Over the weekend I finished reading Project Hail Mary, the latest book by author Andy Weir. Actually, saying I read the book really doesn’t capture the process; you might say instead that I devoured it. Weir also wrote The Martian, and if you enjoyed that book (or even just the enjoyable Matt Damon movie version of that story, although I thought the book was better), I’m pretty sure that you’ll also enjoy Project Hail Mary.

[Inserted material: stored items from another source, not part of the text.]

First-principles data

A germanium dopant on a nitrogen site (Ge(N)) in rhombohedral CdCN2 (R-3m) (doped with 6.25% germanium) was studied in r²SCAN, where its lattice parameter a equals 3.630 Å, its unit cell dimension c equals 14.79 Å, its average distance from the dopant site to its nearest neighbor equals 1.816 Å and its atomic volume change ΔΩ/Ω0 equals 6.468 %.
Within vdW-DF-cx, a neutral Mg-on-Ga antisite in MgRuNiGa (F-43m) (32-atom cell, from the pure elements) (remark: doubtful: it includes the strain energy of another functional's geometry) is found to have a defect formation energy of 1.17 eV.
Within PBEsol, an aluminum dopant on a zinc site (Al(Zn)) in tetragonal Rh2Zn (I4/mmm) (1/9 substitution) is found to have a ΔE_sub of -1.20 eV.
An iridium dopant on a ruthenium site (Ir(Ru)) in tetragonal CaRuO4 (I4_1/amd) (1/8 substitution) was studied in r2SCAN+rVV10, where its ΔE_sub equals 2.07 eV.
An ultrathin sheet of rhombohedral Sr2SeBr2 (R-3m) (1L) was studied in r2SCAN+D3(BJ), where its formation energy from the elements equals -2.47 eV per atom.
Within r²SCAN, tetragonal Co4ZnAl5 (P4/mmm) is found to have a lattice parameter a of 2.835 Å, a unit cell dimension c of 14.81 Å, a mass per unit volume of 6.084 g/cm^3, an average nearest-neighbour interatomic distance of 2.458 Å and a minimum interatomic distance of 2.410 Å.
Within HSE06, a (110)-oriented surface of tetragonal BaPdTe (I4_1md) (11.4-Å-thick slab) is found to have a theoretical smallest direct gap of 1.067 eV.
rhombohedral TiNbMo4Ru2 (R-3m) was studied in HSE12s, where its DOS within ~0.2 eV of EF equals 0.784 states/eV per atom.
A (10-11)-oriented surface of rhombohedral Ag4In (R-3m) (10.3-Å-thick slab) was studied in HSE06, where its electron work function equals 3.94 eV.
TmNiSb (F-43m) was studied in HISS, where its DOS within ~0.2 eV of EF equals 2.724 states/eV per atom, its spin polarisation of the electronic states near the Fermi level equals -97.28 % and its largest atomic spin magnetic moment equals 1.803 μB.
Within LDA, a (11-20)-oriented surface of trigonal RbMoTeO6 (P312) (8.0-Å-thick slab) is found to have a DOS within ~0.2 eV of EF of 0.237 states/eV per atom.
A neutral iridium vacancy (Vac(Ir)) (site 1 of 3) in monoclinic V2Ru3Ir3 (Pm) (32-atom cell, chemical potentials of the pure elements) was studied in r2SCAN+SOC, where its defect formation energy equals 3.03 eV.
Within rev-vdW-DF2, a (010)-oriented surface of monoclinic FrSeO2F (P2_1/m) (16.5-Å-thick slab) (remark: doubtful: it includes the strain energy of another functional's geometry) is found to have an E_surf of 0.23 J/m^2.
Within HISS, a neutral Si-on-Co antisite (site 2 of 2) in RuCo3Si8 (Fmmm) (24-atom cell) is found to have a DOS within ~0.4 eV of EF of 0.205 states/eV per atom.
Within HSE06, a (11-20)-oriented surface of rhombohedral GaAlAsSb (R3m) (8.4-Å-thick slab) is found to have a theoretical energy gap of 1.44 eV.
A (11-20)-oriented surface of hexagonal HfPdNiAl (P6_3mc) (10.4-Å-thick slab) was studied in HSE06, where its DOS within ~0.2 eV of EF equals 0.434 states/eV per atom.
Within r²SCAN, hexagonal Hf10In3Sb3 (P-62m) is found to have a lattice parameter a of 8.398 Å and a unit cell dimension c of 5.698 Å.
rhombohedral NaLi2WO3F3 (R3) was studied in PBEsol, where its elastic stiffness constant C33 equals 96.83 GPa, its elastic stiffness constant C44 equals 27.35 GPa, its highest Γ-point phonon frequency of the simulation cell equals 921.6 1/cm, its energy of mixing ΔE_mix (reference states: Na3WO3F3 and Li3WO3F3, both in space group R3) equals -0.823 meV/atom, its VRH Poisson's ratio equals 0.260 and its vL (polycrystal) equals 4.482 km s⁻¹.
Within r²SCAN, a (0001)-oriented surface of rhombohedral Ta4Mo3 (R-3m) (6.5-Å-thick slab) is found to have an electron work function of 3.76 eV.
A silver dopant on a rhodium site (Ag(Rh)) (12-fold site) in tetragonal Rh3Al (P4/mbm) (1/24 substitution) was studied in HSE06, where its DOS within ~0.4 eV of EF equals 0.519 states/eV per atom.
Mo substituting for W (next to 5 S and 1 Te) in W3S4Te2 (Cm) (1 in 9) was studied in TASK, where its theoretical widest DOS gap near the Fermi level EF equals 1.146 eV and its theoretical highest occupied to lowest unoccupied eigenvalue gap equals 1.146 eV.
Within MACE-MPA-0 (machine-learned potential), an indium dopant on a tin site (In(Sn)) (site 1 of 4) in orthorhombic NiAg11Sn4 (Pmm2) (1/8 substitution) is found to have a ΔE_sub of -0.10 eV.
cubic Ni3AgAl4 (Im-3m) was studied in LDA, where its volume per atom equals 12.4 A^3/atom.
A neutral Li vacancy in LiGeBiTe3 (P3m1) (24-atom cell) was studied in HSE06, where its theoretical widest DOS gap near the Fermi level EF equals 1.260 eV and its theoretical highest occupied to lowest unoccupied eigenvalue gap equals 0.000 eV.
Within EV93, the (11-20) surface of V4AuAlC2 (P-6m2) (4.3 Å film) is found to have a DOS within ~0.2 eV of EF of 0.583 states/eV per atom.
trigonal Li2SrSe2 (P-3m1) was studied in SG4, where its elastic stiffness constant C13 equals 23.52 GPa, its elastic stiffness constant C33 equals 76.43 GPa, its elastic stiffness constant C44 equals 29.38 GPa, its VRH Poisson's ratio equals 0.220, its vL (polycrystal) equals 4.420 km s⁻¹ and its polycrystalline shear wave velocity equals 2.649 km s⁻¹.
Within PBEsol, a hydrogen dopant on an oxygen site (H(O)) in geikielite (MgTiO3) (1/24 substitution) is found to have a net μ_spin per cell of 1 μB and a largest atomic spin magnetic moment of 0.340 μB.
tetragonal MgCd4S5 (I-4m2) was studied in HSE06, where its theoretical energy gap equals 2.43 eV.
Within PBEsol, a (11-20)-oriented surface of rhombohedral Ti2V2CN3 (R-3m) (5.9-Å-thick slab) is found to have an electron work function of 3.83 eV.
Within SOGGA, tetragonal Hf4C3N (P4/mmm) (remark: doubtful: it includes the strain energy of another functional's geometry) is found to have a formation energy from the elements of -1.29 eV per atom.
Within PBEsol, a (100)-oriented surface of tetragonal V5Ru2Fe (I4/mmm) (4.1-Å-thick slab) is found to have a DOS within ~0.2 eV of EF of 1.284 states/eV per atom.
A (100)-oriented surface of tetragonal Sr2Cu2CoO2Se2 (I4/mmm) (7.8-Å-thick slab) was studied in HSE06 (remark: doubtful), where its conduction band minimum below the vacuum level equals 2.96 eV.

The plot of the book grabs your attention from the very first page. The main character, Ryland Grace, wakes up from an enforced multi-year coma that has left him mentally sluggish and forgetful about pretty much everything. As he slowly regains his memory, he realizes that he is on a spacecraft and was part of a three-person crew that has been sent to a faraway star system. Unfortunately, his two crewmates didn’t survive the prolonged coma, and he is alone except for his robot caretaker. As his memories gradually return, he not only realizes things about himself, he also recalls that the purpose of the mission was to try to save the Earth by figuring out a way to eliminate the threat of astrophages–tiny organisms that are consuming the Sun’s energy and threatening to convert the Earth into a frozen waste that humans and other creatures cannot survive. His crew was sent on a one-way suicide mission to the Tau Ceti system because that star–alone among the stars in our solar system’s neighborhood–isn’t showing signs of its output being affected by astrophages.
I won’t spoil the book for those who might wish to read it; obviously, I thought it was well worth the read. I do want to say two general things about the book, however. First, the book–like The Martian–makes me wish I had paid more attention to science and math courses in high school, and actually taken some more math and science classes in college. In both books, Weir’s characters routinely use their scientific knowledge, and their deftness with math, to solve imponderable problems and develop practical solutions to fend off one potential disaster after another. If school boards are looking to incentivize kids to take more math and science courses, assigning the kids to read The Martian and Project Hail Mary would be a good first step.
Second, and despite the fact that the plot of the book has the Earth and the human species teetering on the brink of extinction thanks to the astrophages ravaging the Sun, the book presents a fundamentally optimistic view. The nations of Earth manage to come together to address the astrophage blight, and Ryland Grace, like Mark Watney in The Martian, also takes a positive, cheerful approach to his impossible situation and the immense challenges he encounters. As he remembers more and more about how he got to where he is, works to overcome every challenge thrown his way, and maintains his sense of humor in the face of unimaginable circumstances, it’s hard not to come to like the guy.
It was a pleasure to read a book that projected such optimism about the future, and human beings. It was a special treat to read the book right now, when positive news and cause for optimism can sometimes be hard to find.